List every geological period, person and river mentioned by name in the text about a millimetre-long worm fossil with legs, giving each one only once.

SELECTED PASSAGE:
============================================================

It looks like a tattered surgical stocking with legs. But this millimetre-long fossil is one of the best preserved animal fossils from the Cambrian period, 500m years ago. With no mineralised hard parts, worms like this would normally rot and decay long before the processes of fossilisation could get to work. But this exceptional one-off preserves every wart and wrinkle of the animal’s skin, along with the fibrous tissues of its muscles. The great age of the fossil means that it provides a rare glimpse of one of the most significant evolutionary transitions – the origin of legs.
When a team of researchers led by my colleague, Zhang Xiguang, scrambled along a towpath carved into the severe banks of the Jinsha river, they could only imagine what fossil treasures lay in the grey carbonate nodules beneath their feet. On returning to the lab, these precious samples were dissolved in acetic acid (a strong vinegar), and the laborious process of picking fossils from the busy residues began. Somewhere in the array of shell fragments and trilobite spines, one fossil in particular stood out.
Prof Zhang invited me to study this tiny specimen, which consists of a pair of gangly legs, each tipped with the impression of three tiny claws. The legs are attached to a short and folded length of body, and I was immediately astonished by the fidelity of its wrinkly skin, which preserved every tiny wart and pimple.

============================================================

DATA FOR ANALYSIS:
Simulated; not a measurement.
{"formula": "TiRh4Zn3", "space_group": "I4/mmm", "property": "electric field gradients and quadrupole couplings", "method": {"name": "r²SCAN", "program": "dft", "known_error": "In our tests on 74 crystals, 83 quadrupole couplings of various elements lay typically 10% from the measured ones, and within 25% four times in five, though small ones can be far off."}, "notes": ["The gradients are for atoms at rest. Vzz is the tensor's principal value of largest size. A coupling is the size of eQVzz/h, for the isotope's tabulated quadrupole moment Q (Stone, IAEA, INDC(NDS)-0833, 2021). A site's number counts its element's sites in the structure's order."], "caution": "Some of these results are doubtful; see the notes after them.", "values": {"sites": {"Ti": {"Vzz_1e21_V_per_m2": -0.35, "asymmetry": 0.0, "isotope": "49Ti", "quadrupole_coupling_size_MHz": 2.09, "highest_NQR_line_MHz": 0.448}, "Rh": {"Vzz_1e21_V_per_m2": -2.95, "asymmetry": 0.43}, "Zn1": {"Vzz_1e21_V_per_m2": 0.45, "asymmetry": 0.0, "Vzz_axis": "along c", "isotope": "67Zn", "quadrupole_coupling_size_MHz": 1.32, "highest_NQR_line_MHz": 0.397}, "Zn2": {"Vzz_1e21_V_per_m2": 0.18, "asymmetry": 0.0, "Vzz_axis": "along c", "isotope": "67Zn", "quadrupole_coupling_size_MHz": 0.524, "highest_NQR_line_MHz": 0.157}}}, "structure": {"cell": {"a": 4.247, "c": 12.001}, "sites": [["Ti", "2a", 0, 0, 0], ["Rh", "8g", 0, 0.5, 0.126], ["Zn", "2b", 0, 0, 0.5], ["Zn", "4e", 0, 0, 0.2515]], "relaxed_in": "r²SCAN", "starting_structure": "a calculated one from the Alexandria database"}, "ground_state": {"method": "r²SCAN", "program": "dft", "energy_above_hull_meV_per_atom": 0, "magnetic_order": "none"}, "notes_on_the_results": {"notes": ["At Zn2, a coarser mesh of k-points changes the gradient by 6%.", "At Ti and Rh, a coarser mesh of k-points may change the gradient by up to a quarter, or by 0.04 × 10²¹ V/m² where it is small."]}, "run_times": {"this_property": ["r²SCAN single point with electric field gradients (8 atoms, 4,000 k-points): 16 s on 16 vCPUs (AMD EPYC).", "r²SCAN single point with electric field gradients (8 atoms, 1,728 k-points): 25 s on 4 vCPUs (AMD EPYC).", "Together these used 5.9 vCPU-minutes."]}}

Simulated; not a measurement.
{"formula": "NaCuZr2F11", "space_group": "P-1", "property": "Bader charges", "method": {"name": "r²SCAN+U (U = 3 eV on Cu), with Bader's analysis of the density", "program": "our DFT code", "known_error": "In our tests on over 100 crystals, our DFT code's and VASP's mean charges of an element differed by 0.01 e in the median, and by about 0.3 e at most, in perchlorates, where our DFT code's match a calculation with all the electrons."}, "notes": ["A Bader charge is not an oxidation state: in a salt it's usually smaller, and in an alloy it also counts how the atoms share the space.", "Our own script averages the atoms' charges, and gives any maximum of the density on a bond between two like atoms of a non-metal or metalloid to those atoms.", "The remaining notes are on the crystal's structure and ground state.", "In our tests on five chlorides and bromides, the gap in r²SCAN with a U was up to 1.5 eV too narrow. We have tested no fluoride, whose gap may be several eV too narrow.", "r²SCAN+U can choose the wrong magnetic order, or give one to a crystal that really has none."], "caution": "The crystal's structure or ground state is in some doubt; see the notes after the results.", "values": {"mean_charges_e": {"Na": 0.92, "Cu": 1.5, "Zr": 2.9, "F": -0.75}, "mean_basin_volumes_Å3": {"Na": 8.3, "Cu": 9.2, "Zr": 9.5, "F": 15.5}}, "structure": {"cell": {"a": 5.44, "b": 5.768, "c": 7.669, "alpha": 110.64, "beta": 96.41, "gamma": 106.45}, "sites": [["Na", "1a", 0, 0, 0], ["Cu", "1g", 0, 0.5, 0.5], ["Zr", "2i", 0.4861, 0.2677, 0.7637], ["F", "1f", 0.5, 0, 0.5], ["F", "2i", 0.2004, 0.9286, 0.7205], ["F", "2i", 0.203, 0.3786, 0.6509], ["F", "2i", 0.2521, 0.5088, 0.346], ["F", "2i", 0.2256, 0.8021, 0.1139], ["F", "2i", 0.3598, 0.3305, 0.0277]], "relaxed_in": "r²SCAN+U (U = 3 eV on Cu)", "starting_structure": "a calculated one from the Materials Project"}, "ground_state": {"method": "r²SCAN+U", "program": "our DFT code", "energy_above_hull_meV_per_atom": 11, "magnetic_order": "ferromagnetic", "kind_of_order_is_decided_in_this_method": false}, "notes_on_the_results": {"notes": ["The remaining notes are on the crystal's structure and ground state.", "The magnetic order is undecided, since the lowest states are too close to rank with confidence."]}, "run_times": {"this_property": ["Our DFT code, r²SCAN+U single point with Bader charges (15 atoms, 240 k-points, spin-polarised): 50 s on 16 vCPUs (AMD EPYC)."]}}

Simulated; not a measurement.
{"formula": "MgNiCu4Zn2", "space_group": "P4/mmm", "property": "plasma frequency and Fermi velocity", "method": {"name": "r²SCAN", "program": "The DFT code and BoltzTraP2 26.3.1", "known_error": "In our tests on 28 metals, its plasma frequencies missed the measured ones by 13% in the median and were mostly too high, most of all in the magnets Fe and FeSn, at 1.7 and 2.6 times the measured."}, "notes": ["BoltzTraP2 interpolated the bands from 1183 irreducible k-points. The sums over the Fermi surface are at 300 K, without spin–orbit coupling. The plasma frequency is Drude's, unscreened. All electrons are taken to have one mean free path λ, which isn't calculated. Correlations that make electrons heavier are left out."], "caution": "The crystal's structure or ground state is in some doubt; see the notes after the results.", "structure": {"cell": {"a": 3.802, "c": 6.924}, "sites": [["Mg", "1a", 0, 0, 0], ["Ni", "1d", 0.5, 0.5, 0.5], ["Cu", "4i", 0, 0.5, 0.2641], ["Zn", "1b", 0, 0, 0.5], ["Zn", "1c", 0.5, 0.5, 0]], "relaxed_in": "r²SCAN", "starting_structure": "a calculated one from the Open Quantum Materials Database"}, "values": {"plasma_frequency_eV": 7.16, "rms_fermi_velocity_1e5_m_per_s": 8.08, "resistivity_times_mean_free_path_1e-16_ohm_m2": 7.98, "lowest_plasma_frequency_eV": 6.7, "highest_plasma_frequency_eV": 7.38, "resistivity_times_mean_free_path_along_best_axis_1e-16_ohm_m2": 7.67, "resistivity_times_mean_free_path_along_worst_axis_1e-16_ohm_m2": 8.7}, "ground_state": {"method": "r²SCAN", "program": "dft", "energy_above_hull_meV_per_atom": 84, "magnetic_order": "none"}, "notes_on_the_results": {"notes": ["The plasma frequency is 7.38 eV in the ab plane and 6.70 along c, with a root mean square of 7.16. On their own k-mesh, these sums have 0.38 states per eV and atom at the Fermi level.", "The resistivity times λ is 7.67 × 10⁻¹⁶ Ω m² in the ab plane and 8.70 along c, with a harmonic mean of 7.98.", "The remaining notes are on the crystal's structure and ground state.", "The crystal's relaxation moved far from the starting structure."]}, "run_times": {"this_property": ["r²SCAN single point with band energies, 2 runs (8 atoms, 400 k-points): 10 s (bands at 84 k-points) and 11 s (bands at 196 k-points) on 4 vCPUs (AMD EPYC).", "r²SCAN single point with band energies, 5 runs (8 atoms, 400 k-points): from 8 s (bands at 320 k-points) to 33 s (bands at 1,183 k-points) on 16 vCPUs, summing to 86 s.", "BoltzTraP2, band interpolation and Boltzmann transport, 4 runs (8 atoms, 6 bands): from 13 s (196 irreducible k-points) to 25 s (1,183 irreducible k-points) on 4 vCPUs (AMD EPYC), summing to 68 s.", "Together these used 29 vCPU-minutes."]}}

============================================================

THE COMPLETED TASK:
The names are the Cambrian period, Zhang Xiguang and the Jinsha river.